Task statement: Lines to restate from the data below: from the one containing "In7SiCAs7S32 | P1" to the one containing "14.8 Å³/atom |", both included. Give them again exactly, and only them.
*** Opening of Record excerpts ***
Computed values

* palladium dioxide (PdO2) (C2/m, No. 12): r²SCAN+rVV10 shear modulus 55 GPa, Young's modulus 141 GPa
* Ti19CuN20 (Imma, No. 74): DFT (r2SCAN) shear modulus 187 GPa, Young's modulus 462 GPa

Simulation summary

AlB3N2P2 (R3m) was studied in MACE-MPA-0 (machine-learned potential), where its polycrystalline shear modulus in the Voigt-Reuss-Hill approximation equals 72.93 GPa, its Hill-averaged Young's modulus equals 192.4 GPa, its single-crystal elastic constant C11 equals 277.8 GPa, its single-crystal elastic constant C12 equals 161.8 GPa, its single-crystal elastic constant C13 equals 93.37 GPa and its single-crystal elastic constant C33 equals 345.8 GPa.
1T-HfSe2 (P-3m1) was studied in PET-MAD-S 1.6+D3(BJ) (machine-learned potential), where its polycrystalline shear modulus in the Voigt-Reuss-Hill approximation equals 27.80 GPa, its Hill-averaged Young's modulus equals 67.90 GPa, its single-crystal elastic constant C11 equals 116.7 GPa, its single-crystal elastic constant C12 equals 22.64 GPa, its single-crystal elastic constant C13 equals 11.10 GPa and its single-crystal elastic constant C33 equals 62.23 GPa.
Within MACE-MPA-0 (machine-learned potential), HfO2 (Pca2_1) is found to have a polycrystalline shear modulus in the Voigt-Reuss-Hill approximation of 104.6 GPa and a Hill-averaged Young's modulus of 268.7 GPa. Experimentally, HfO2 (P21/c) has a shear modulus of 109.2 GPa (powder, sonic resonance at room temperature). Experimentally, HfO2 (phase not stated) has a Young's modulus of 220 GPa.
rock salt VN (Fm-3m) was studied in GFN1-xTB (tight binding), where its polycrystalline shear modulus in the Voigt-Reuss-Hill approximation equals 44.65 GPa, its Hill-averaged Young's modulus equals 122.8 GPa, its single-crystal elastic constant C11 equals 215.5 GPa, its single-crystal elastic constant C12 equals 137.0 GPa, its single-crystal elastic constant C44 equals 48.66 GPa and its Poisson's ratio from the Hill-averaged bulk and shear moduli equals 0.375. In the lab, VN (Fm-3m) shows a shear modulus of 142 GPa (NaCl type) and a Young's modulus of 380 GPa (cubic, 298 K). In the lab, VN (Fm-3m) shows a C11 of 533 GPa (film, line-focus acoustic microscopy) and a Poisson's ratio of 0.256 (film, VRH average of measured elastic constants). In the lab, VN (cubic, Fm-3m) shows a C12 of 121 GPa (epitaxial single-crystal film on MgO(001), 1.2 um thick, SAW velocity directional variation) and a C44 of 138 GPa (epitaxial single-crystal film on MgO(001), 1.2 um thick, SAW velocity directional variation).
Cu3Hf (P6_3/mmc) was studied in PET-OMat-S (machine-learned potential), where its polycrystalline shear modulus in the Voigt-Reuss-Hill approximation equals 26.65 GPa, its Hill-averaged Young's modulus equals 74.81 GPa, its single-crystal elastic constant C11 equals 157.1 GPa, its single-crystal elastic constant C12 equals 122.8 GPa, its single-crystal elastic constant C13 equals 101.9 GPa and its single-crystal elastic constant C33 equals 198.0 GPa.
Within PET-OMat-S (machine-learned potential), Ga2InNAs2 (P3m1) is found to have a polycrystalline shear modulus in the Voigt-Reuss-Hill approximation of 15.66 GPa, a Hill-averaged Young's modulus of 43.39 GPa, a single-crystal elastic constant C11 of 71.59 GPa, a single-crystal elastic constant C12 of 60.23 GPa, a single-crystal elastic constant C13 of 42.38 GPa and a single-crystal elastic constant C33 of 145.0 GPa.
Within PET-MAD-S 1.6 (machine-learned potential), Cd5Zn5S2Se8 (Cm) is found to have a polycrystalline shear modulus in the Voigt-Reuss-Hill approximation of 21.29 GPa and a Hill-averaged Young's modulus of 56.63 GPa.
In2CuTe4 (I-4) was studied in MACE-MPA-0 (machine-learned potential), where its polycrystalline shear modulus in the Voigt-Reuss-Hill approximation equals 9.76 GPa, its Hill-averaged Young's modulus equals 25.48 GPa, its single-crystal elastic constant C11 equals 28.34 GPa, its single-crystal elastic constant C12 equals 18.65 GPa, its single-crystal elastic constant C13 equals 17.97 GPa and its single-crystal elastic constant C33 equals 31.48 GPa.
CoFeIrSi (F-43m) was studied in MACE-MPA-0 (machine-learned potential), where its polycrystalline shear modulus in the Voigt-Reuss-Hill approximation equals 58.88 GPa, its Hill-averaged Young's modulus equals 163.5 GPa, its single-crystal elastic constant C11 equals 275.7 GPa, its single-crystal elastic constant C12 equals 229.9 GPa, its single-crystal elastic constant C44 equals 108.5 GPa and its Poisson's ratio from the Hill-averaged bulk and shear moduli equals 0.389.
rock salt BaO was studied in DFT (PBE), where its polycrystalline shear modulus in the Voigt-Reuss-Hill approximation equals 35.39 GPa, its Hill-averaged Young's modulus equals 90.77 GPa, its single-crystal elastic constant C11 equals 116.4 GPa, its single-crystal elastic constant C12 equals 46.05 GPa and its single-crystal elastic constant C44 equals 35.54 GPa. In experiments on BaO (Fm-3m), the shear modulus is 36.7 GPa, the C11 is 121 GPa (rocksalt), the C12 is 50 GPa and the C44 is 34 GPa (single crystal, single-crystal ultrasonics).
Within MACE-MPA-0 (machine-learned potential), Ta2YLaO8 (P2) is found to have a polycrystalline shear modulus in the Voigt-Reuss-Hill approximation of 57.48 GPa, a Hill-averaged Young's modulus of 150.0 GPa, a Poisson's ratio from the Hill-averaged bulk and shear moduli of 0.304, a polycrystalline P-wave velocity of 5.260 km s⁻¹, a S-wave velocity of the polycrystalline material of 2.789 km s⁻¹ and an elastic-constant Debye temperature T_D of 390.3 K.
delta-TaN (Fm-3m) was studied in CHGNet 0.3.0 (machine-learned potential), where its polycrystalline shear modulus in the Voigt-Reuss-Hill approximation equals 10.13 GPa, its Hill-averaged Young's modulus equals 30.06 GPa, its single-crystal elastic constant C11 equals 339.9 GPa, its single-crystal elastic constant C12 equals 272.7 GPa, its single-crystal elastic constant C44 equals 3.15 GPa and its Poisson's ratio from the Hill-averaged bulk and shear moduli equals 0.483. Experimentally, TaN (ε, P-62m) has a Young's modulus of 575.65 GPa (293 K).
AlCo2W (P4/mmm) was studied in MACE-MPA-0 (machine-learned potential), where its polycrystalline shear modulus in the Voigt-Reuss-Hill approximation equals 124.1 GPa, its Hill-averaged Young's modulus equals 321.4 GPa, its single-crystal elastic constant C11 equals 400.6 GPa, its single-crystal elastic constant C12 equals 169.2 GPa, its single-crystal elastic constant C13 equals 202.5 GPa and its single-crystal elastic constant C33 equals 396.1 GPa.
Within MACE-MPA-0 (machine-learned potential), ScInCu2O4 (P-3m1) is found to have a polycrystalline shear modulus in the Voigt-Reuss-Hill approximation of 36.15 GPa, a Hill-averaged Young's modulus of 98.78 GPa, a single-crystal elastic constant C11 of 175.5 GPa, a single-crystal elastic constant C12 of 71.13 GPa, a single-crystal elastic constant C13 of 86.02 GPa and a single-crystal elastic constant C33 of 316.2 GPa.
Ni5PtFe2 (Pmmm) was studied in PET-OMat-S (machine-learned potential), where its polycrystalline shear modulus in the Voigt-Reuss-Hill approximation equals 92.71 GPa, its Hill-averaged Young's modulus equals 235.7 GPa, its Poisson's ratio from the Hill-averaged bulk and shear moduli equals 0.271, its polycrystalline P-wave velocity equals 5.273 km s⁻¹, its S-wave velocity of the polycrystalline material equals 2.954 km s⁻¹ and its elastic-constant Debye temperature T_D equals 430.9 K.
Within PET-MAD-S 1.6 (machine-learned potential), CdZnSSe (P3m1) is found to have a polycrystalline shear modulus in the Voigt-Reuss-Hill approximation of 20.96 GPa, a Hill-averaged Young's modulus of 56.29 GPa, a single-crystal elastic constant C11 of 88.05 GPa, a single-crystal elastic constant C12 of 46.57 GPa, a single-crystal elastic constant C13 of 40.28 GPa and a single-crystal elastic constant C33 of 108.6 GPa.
*** Close of Record excerpts ***
*** Opening of Record excerpts ***
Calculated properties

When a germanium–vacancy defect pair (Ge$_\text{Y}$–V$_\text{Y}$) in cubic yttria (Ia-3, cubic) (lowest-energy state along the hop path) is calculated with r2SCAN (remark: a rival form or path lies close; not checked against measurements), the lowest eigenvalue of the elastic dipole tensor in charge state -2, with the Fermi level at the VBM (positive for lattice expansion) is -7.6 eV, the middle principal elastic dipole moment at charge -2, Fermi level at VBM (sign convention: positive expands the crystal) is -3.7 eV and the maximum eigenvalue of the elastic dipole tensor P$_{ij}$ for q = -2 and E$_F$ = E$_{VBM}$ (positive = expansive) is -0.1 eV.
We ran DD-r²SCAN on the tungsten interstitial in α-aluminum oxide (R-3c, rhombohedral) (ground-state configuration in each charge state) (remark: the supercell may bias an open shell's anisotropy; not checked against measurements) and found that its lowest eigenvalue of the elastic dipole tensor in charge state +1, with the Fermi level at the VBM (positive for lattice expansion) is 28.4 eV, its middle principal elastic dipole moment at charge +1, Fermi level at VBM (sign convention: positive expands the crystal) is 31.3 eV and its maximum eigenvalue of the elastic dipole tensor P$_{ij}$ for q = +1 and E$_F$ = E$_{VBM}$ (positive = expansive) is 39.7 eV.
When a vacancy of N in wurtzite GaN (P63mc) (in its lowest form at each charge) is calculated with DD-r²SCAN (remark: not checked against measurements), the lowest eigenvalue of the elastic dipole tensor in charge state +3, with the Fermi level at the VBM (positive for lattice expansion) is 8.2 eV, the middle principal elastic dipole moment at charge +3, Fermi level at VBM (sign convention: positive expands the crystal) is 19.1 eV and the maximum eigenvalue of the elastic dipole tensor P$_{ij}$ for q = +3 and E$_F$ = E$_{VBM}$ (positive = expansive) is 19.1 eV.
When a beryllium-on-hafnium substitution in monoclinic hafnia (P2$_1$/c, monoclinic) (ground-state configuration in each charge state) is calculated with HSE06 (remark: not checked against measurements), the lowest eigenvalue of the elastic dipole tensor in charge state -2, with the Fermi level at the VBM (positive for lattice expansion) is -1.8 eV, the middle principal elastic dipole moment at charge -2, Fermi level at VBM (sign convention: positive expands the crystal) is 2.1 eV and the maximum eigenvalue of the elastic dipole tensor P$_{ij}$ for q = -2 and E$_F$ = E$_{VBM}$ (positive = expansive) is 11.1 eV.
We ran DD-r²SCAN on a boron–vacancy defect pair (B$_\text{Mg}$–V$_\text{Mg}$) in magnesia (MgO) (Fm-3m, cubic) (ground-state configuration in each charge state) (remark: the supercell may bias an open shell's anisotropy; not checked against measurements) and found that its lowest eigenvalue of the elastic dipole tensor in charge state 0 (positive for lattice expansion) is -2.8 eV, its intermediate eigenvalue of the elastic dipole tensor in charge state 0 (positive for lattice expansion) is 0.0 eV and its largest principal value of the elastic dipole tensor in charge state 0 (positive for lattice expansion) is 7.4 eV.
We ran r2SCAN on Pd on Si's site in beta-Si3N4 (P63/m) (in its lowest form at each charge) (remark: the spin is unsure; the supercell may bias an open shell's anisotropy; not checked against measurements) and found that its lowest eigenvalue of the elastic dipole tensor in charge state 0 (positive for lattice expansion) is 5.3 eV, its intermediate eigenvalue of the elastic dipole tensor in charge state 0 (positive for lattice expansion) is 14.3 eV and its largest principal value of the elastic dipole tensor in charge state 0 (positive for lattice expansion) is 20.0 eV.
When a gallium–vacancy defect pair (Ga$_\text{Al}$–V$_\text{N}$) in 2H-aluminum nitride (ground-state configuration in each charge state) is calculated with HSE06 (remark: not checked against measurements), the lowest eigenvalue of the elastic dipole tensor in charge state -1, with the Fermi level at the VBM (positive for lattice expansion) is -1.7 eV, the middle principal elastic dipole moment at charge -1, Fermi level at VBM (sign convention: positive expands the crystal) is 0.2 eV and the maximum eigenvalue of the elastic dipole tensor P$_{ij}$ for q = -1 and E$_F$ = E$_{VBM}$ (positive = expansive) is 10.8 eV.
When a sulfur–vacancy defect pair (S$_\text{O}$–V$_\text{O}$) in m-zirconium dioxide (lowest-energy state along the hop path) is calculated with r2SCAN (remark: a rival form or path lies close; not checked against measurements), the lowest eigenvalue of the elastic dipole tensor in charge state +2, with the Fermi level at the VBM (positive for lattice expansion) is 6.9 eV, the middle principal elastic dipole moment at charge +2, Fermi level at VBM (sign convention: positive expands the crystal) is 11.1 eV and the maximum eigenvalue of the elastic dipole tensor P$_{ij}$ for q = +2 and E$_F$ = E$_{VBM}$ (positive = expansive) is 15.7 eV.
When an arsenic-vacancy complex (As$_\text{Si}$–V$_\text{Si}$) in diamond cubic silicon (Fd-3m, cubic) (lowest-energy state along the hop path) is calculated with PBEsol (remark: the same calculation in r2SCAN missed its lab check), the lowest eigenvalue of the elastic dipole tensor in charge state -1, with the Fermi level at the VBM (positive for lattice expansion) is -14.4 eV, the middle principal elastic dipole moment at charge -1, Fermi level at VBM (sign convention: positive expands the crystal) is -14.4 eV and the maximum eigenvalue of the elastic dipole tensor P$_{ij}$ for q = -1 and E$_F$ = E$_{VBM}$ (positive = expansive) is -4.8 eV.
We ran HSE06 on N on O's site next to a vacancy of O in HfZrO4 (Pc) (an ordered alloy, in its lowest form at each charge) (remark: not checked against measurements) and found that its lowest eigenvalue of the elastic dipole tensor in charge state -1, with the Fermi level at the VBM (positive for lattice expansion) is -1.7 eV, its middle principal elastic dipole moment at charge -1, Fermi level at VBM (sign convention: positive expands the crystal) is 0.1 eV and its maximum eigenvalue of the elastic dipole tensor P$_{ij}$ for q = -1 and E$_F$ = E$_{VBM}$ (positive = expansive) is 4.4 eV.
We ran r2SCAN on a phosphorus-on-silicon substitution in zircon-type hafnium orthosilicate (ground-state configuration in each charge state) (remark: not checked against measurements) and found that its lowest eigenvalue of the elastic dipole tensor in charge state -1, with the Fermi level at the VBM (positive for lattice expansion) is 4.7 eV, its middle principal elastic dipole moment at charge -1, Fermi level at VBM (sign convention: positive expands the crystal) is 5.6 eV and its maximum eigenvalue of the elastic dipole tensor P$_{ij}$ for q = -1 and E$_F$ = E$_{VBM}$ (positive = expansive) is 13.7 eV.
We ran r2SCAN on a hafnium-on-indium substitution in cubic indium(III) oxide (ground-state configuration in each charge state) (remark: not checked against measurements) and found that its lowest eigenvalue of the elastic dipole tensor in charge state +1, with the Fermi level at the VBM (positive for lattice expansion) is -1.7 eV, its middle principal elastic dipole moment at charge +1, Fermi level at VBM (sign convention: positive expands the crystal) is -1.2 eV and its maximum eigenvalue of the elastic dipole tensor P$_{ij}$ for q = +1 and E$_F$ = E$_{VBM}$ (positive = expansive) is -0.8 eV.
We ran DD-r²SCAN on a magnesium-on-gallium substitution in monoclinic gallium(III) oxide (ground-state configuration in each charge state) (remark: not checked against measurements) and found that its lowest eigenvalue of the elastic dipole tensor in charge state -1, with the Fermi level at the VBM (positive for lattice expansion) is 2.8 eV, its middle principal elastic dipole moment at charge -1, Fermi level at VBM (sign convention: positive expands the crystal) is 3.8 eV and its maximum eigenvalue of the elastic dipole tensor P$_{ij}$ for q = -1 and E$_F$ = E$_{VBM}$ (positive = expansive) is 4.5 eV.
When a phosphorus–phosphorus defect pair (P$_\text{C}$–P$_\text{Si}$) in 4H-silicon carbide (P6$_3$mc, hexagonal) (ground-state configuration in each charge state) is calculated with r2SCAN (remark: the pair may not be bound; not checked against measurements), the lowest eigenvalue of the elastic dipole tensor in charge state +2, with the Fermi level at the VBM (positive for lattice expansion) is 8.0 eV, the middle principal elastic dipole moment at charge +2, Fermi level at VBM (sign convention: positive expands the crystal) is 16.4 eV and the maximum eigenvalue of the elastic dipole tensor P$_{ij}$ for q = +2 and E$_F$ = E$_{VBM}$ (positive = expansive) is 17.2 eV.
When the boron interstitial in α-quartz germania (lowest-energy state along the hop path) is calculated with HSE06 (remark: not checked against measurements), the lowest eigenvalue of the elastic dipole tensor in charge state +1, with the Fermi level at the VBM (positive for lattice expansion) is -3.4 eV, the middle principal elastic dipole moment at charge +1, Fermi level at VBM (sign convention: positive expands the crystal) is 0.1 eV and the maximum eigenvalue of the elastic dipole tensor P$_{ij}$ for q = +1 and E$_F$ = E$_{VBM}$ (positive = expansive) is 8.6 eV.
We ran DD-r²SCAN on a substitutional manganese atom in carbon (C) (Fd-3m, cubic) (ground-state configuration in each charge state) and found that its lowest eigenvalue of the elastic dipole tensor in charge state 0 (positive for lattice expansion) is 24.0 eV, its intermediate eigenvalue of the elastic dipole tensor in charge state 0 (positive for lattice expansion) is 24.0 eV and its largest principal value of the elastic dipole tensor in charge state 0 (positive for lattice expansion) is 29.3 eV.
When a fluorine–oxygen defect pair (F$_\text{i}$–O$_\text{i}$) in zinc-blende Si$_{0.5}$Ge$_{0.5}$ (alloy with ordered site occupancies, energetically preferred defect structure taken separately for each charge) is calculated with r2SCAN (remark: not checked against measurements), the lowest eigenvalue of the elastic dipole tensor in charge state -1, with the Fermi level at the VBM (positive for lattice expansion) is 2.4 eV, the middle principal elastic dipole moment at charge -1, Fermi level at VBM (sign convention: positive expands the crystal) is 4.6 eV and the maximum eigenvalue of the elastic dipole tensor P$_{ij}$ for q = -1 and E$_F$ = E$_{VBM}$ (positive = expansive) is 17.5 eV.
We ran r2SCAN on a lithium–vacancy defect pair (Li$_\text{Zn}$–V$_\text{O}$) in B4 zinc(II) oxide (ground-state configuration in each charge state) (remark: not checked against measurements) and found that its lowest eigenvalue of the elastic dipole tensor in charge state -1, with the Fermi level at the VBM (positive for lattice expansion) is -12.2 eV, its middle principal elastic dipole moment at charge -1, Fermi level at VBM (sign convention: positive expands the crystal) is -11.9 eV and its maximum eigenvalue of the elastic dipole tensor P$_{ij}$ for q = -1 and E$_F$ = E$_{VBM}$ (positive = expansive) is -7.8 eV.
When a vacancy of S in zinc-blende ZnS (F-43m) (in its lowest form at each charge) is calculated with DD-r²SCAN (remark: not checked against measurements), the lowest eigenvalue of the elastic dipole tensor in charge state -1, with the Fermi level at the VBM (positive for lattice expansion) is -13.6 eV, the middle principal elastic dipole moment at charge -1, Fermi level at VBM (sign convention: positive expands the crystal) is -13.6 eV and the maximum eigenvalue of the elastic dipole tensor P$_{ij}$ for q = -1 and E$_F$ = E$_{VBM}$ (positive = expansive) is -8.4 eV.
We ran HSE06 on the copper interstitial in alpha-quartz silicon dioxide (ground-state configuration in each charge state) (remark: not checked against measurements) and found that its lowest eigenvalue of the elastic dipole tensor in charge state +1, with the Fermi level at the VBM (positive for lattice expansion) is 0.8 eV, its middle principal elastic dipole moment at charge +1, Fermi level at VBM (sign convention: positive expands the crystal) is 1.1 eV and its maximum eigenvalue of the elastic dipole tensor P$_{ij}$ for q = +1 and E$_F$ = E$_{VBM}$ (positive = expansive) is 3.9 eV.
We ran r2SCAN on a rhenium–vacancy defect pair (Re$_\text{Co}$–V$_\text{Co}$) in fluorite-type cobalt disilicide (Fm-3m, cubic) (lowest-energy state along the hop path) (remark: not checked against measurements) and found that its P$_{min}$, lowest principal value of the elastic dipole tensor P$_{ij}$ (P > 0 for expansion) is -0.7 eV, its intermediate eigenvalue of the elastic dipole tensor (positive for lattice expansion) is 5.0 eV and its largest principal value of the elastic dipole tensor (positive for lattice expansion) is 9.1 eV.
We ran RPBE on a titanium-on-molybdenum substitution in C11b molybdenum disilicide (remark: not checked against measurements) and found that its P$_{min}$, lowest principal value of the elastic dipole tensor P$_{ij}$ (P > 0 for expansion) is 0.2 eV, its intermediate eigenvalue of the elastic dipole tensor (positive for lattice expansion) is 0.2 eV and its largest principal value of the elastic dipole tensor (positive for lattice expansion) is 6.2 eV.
*** Close of Record excerpts ***
*** Opening of Record excerpts ***
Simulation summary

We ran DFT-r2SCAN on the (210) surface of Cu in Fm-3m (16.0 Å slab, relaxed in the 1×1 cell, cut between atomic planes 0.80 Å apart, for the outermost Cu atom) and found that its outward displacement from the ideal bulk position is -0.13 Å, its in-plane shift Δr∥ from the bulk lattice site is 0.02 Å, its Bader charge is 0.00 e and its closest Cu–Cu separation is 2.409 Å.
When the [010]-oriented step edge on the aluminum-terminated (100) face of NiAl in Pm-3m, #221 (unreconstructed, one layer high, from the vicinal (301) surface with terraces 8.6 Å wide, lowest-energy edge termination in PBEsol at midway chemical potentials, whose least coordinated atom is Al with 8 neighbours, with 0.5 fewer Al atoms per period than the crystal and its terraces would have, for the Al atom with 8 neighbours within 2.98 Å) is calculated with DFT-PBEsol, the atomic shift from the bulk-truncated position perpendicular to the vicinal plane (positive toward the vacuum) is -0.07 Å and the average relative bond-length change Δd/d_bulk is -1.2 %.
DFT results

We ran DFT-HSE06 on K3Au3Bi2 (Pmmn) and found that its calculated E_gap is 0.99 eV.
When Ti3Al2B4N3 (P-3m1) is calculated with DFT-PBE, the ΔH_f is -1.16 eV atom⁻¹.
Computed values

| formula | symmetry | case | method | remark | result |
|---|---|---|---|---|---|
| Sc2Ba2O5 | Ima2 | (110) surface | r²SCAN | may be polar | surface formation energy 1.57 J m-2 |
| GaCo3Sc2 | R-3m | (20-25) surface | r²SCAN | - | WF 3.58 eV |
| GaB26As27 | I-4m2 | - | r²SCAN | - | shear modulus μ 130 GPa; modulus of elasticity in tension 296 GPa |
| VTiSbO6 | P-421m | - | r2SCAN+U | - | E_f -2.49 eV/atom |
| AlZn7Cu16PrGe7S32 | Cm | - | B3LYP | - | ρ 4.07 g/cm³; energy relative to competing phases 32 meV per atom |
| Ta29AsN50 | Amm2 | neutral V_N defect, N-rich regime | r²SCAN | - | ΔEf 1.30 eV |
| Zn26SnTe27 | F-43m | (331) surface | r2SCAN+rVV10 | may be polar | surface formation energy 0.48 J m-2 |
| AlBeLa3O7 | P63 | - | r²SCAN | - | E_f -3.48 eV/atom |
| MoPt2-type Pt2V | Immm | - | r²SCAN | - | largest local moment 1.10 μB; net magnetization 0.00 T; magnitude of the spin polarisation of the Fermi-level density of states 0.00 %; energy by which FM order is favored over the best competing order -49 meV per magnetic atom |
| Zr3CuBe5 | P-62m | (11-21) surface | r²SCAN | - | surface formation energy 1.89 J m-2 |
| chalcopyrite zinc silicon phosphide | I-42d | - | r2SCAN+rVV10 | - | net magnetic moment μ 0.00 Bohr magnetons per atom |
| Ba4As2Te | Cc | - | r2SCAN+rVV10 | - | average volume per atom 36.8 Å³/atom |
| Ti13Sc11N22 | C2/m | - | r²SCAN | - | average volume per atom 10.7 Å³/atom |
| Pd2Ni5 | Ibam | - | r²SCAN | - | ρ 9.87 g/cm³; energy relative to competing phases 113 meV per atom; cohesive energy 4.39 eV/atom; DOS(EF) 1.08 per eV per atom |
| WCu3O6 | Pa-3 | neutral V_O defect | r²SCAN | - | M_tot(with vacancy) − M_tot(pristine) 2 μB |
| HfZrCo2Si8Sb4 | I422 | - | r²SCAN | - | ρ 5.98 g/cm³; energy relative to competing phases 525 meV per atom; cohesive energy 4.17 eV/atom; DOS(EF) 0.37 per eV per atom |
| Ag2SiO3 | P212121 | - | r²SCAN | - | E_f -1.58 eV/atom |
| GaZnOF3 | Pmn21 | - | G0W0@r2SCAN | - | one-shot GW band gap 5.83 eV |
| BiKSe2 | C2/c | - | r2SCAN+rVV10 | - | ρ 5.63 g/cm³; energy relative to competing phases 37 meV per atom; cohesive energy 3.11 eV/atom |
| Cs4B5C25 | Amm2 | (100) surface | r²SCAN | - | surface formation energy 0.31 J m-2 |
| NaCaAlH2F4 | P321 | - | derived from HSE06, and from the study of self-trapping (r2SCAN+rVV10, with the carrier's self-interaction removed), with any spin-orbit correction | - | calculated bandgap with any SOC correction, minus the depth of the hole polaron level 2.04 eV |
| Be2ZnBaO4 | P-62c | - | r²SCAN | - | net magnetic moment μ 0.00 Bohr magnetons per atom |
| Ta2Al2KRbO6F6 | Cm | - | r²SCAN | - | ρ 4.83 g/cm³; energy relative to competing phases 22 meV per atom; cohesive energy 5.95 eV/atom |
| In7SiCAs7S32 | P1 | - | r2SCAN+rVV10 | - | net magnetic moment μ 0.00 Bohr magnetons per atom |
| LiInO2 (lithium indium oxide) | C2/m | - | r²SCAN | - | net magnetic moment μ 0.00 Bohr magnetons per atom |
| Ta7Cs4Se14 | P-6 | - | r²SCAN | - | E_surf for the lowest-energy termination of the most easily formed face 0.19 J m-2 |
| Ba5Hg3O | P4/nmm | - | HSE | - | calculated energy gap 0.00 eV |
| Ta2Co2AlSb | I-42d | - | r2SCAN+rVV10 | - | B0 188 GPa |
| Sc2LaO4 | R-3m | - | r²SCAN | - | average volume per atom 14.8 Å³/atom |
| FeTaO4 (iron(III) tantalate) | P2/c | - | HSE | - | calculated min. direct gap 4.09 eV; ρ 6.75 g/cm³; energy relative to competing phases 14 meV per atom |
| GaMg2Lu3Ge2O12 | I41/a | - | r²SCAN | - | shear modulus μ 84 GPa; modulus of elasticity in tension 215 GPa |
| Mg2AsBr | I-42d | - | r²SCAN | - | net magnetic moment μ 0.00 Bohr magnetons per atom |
*** Close of Record excerpts ***
Completed task:
| In7SiCAs7S32 | P1 | - | r2SCAN+rVV10 | - | net magnetic moment μ 0.00 Bohr magnetons per atom |
| LiInO2 (lithium indium oxide) | C2/m | - | r²SCAN | - | net magnetic moment μ 0.00 Bohr magnetons per atom |
| Ta7Cs4Se14 | P-6 | - | r²SCAN | - | E_surf for the lowest-energy termination of the most easily formed face 0.19 J m-2 |
| Ba5Hg3O | P4/nmm | - | HSE | - | calculated energy gap 0.00 eV |
| Ta2Co2AlSb | I-42d | - | r2SCAN+rVV10 | - | B0 188 GPa |
| Sc2LaO4 | R-3m | - | r²SCAN | - | average volume per atom 14.8 Å³/atom |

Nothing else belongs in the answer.